Andrew McGonigle

Andrew McGonigle is a Scottish physicist and volcanologist in the process of developing a model helicopter that can measure gases released before a volcanic eruption. This could provide enough data to predict eruptions
Natalie Hoare spoke to him in Dubai, where he was presented with a US$100,000 prize at the biennial Rolex Awards for Enterprise

By monitoring the gases released underground, we can find out about the magmas, which can help us with forecasting. As magma rises, there’s a decrease in pressure, causing various gases to be released. Carbon dioxide is the first out, usually when the magma reaches about ten kilometres [below the surface]. If you can measure this gas when it reaches this mark, then we have an early means of inferring that the magma will reach the surface and an eruption is probably imminent.

Remote-controlled helicopters provide a potentially new and exciting way of doing things. [In the past], this measurement has been very difficult to make, as there’s a high concentration of CO2 in the background atmosphere. [To eliminate this], you can either deploy highly sensitive sensors on the crater rim, or you mount the payload on a remote-controlled helicopter, as we’ve been doing, and fly it into the gas plume.

We’ve known about the relationship between CO2 and eruptions for some time, but this is probably the first serious experimental validation of that theoretical concept. We’re extending that by enabling the measurement to be made from the helicopter, without anyone having to go near the crater rim.

British remote-controlled helicopter champion Dave Fisher has been piloting the model, which has a bunch of equipment strapped to it and requires great skill to fly. So far, we’ve proved the concept in the most cost-effective way using an off-the-shelf model that has a range of a few hundred metres.
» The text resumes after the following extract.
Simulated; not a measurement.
{"fragment": "SiHCl3", "formula": "SiHCl3", "face": "Ti₅Si₃(0001)", "about": "Part of a network of reactions for the thermal atomic layer deposition of Ti5Si3 on itself. The slab was cut from the crystal at rev-vdW-DF2's lattice (a = 7.444, c = 5.105 Å), and is 7.7 Å thick, with its lowest 53% of atoms held and Si and Ti outermost. In rev-vdW-DF2 it had the lowest surface energy of 13 endings of 3 low-index faces that aren't polar, each in its smallest cell, at chemical potentials midway between those of the film's equilibria with its two neighbouring solids. It's a magnet in rev-vdW-DF2, with up to 0.3 μB on an atom, and the learned potentials that proposed its structures take no spin. In rev-vdW-DF2's tests of this slab with Cl, CO and an adatom, a finer k-mesh than the energies' moved an energy of adsorption by up to 0.005 eV (0.2%), and more held layers by 0.08 eV (3.8%), where the percentages are of those energies' mean size. r²SCAN+rVV10 would make the clean slab a stronger magnet, and 10 meV an atom lower than without spin, but that state isn't used.", "method": "Plane-wave PAW DFT. rev-vdW-DF2 made the structures and vibrations, from starts that learned potentials proposed, and r²SCAN+rVV10, optB88-vdW and RPBE are single points on those structures. optB88-vdW is close kin to rev-vdW-DF2, so their agreement shows little, and RPBE has no dispersion, so it binds large fragments too weakly. A star marks what is adsorbed. Each fragment is alone in its cell on a clean face, where a film that grows is crowded and rough. Energies are electronic, with no zero-point energy unless they say so. The slab is Ti54Si36, with its lowest 48 atoms held, in a cell of 1.44 nm² by 25 Å, with a dipole correction. Its k-mesh is 2×2 shifted for structures and 3×3 shifted for energies, which are extrapolated from a Gaussian smearing of 0.2 eV. Each energy had a search for lower electronic states. rev-vdW-DF2's also tested for a magnet, and the other methods have spin only where it found one. Free molecules and solids were relaxed in rev-vdW-DF2 too, in cells and meshes of their own, and each method has one cutoff for them and the slab. Atoms count as bonded within 1.22 times the sum of their covalent radii plus 0.1 Å, and hollows of different stacking aren't told apart.", "search": "The learned potential PET-MAD relaxed 112 starts, which were made by bringing the free molecule down onto the face, and as that could put its centre on the slab, 48 more that were docked. It then tried 64 changes to the lowest. Another learned potential relaxed 144 more starts. DFT relaxed 2 of the proposed structures.", "known_errors": ["Against 9 binding energies of H, O and small molecules on Ru, Rh and Ir, derived from measurements, the mean absolute error was 0.33 eV (29% of the mean size) in rev-vdW-DF2, 0.49 (43%) in r²SCAN+rVV10, 0.33 (29%) in optB88-vdW and 0.29 (25%) in RPBE. In rev-vdW-DF2, all of them were too strong. RPBE's error is mostly that of NH₃ and two alkanes, which it binds too weakly or not at all. In rev-vdW-DF2, 7 differences between them of over 0.2 eV (0.61 on average) were 25% off, and 100% had the right sign. So rev-vdW-DF2 missed our pass mark (0.2 eV and 25%, with differences under 50% off and 85% right in sign). Trends between faces are barely tested. No measured case had a halogen, a precursor or a large ligand, or was on Mo or a compound.", "A random 75 early fragments were searched again, about three times as hard and from another seed. In rev-vdW-DF2 that found a state over 0.1 eV lower (3% of a mean formation energy) in 6 of them, by at most 0.8 eV. The larger ones among them had had about 50 to 65 starts on PET-MAD, where later ones have 112."], "first_starts_that_became_something_else_on_PET-MAD": {"SiHCl2* + Cl*": 8, "SiCl3* + H*": 6, "SiCl2* + Cl* + H*": 2}, "adsorption_energy_eV": {"reaction": "SiHCl3(g) → SiHCl3*", "rev-vdW-DF2": -2.62, "r²SCAN+rVV10": -2.68, "optB88-vdW": -2.58, "RPBE": -1.41, "range": "1.27 eV, 55% of their mean size (0.10 eV without RPBE)", "signs": "agree"}, "formation_energy_eV": {"reaction": "3 HCl(g) + SiH4(g) → SiHCl3* + 3 H2(g)", "rev-vdW-DF2": -5.04, "r²SCAN+rVV10": -5.22, "optB88-vdW": -5.07, "RPBE": -3.55, "range": "1.67 eV, 35% of their mean size (0.18 eV without RPBE)", "signs": "agree"}, "desorption": {"about": "Whole, by detailed balance with an ideal gas, assuming that every collision sticks with no barrier, on 15 sites a nm². It may react sooner. The adsorbate's atoms vibrate harmonically on a rigid slab, with imaginary modes and those under 50 cm⁻¹ raised to that, which understates the entropy of what is loosely bound.", "°C": [200, 300, 400], "rev-vdW-DF2_zero_point_change_on_adsorbing_eV": -0.02, "free_energy_of_adsorption_at_10_Pa_eV": {"rev-vdW-DF2": [-1.34, -1.08, -0.83], "r²SCAN+rVV10": [-1.4, -1.14, -0.89], "optB88-vdW": [-1.3, -1.04, -0.78], "RPBE": [-0.13, 0.13, 0.38]}, "log10_rate_constant_per_s": {"rev-vdW-DF2": [-10.5, -5.7, -2.4], "r²SCAN+rVV10": [-11.1, -6.3, -2.9], "optB88-vdW": [-10.0, -5.3, -2.1], "RPBE": [2.5, 4.9, 6.6], "range": [13.6, 11.2, 9.5], "range_without_RPBE": [1.1, 1.0, 0.8]}}, "in_rev-vdW-DF2": {"bonded": "Cl to 1 Ti (×2); Si to 3 Ti; H to 1 Ti", "bonds_to_the_slab_Å": {"Cl1–Ti(s)": [2.37], "Si2–Ti(s)": [2.49, 2.74, 2.98], "H3–Ti(s)": [1.84], "Cl4–Ti(s)": [2.52]}, "own_bonds_Å": {"Cl1–Si2": 2.47, "Si2–H3": 1.63, "Si2–Cl4": 2.23, "Si2–Cl5": 2.09}, "bader_charge_e": -1.19, "bader_charges_e": {"Cl1": -0.6, "Si2": 1.44, "H3": -0.6, "Cl4": -0.71, "Cl5": -0.72}, "work_function_eV": {"clean": 4.54, "with_it": 4.99}, "d_band_centre_of_the_bonded_atoms_when_clean_eV": 0.95, "moment_of_the_cell_μB": {"clean": 2.07, "with_it": 2.62}, "largest_move_of_a_slab_atom_Å": 0.22, "wavenumbers_cm-1": "52 63 82 109 137 171 181 202 221 288 342 503 530 1401 1427", "poses_and_their_eV_above_it_on_the_structures_mesh": [["Cl to 1 Ti (×2); Si to 3 Ti; H to 1 Ti", 0.0], ["Cl to 1 Ti (×3); Si to 3 Ti", 0.05]], "structure_Å": "Cl1 0.00 0.00 2.33; Si2 -1.59 -1.84 1.90; H3 -2.26 -3.29 1.55; Cl4 -3.38 -0.64 2.49; Cl5 -1.03 -2.61 3.76; Ti(s) -0.17 -0.45 0.02; Ti(s) -1.78 -3.13 -0.22; Ti(s) -3.40 -0.45 -0.02"}, "doubts": ["Some of these results are doubtful; see the notes after them."], "notes_on_the_results": {"doubts": ["It has no spin in r²SCAN+rVV10, which would make the slab a stronger magnet. Its energy includes rev-vdW-DF2's change with spin less the clean slab's, of -0.01 eV.", "It changes the cell's moment by +0.6 μB in rev-vdW-DF2, but by -1.5 in RPBE, so their magnetic states may differ.", "It had the program's warning on its electronic state: unconfirmed state."]}, "run_times": ["a search for a fragment's poses with the learned potential PET-MAD (95 atoms): 783 s on 16 vCPUs (AMD EPYC).", "relaxations with a learned potential, and not DFT (95 atoms): 12 s on one shared H100.", "rev-vdW-DF2 relaxation of a slab, 3 runs (90 to 95 atoms): 360 to 2,566 s each on 16 vCPUs (AMD EPYC, Intel Xeon).", "rev-vdW-DF2 single point on a slab, with a search for lower electronic states, 6 runs (90 to 95 atoms): 38 to 9,352 s each on 16 vCPUs (AMD EPYC, Intel Xeon).", "r²SCAN+rVV10 single point on a slab, with a search for lower electronic states, 2 runs (90 to 95 atoms): 208 to 334 s each on 16 vCPUs (AMD EPYC, Intel Xeon).", "optB88-vdW single point on a slab, with a search for lower electronic states, 2 runs (90 to 95 atoms): 889 to 1,079 s each on 16 vCPUs (AMD EPYC).", "RPBE single point on a slab, with a search for lower electronic states, 2 runs (90 to 95 atoms): 1,175 to 1,740 s each on 16 vCPUs (AMD EPYC).", "rev-vdW-DF2 force constants of an adsorbate by finite differences in the DFT code (95 atoms): 2,235 s on 16 vCPUs (AMD EPYC)."]}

The next step is to see if we can make the measurements using a model that anyone can fly. The prize money will enable us to buy a future-generation helicopter that has a flight interface that can be programmed to fly to various GPS co-ordinates or navigated manually.

Six hundred million people worldwide are viewed to be living close enough to a potentially active volcano that if it goes off, they could be at risk. Every year, between 50 and 70 volcanoes go off, and at any one time, there are between 20 and 30 going off around the world. To give a rough, ball-park figure, 100,000 people die from volcanic activity every century.
 
The inspiration for the project came from one of my colleagues, Dr Andy Hodson [a glaciologist at the University of Sheffield], who was mapping glaciers, looking for things called cryoconites, which are little organisms that live on the ice. His original work used a model helicopter to fly up and down a glacier to map how much of this stuff there is on it.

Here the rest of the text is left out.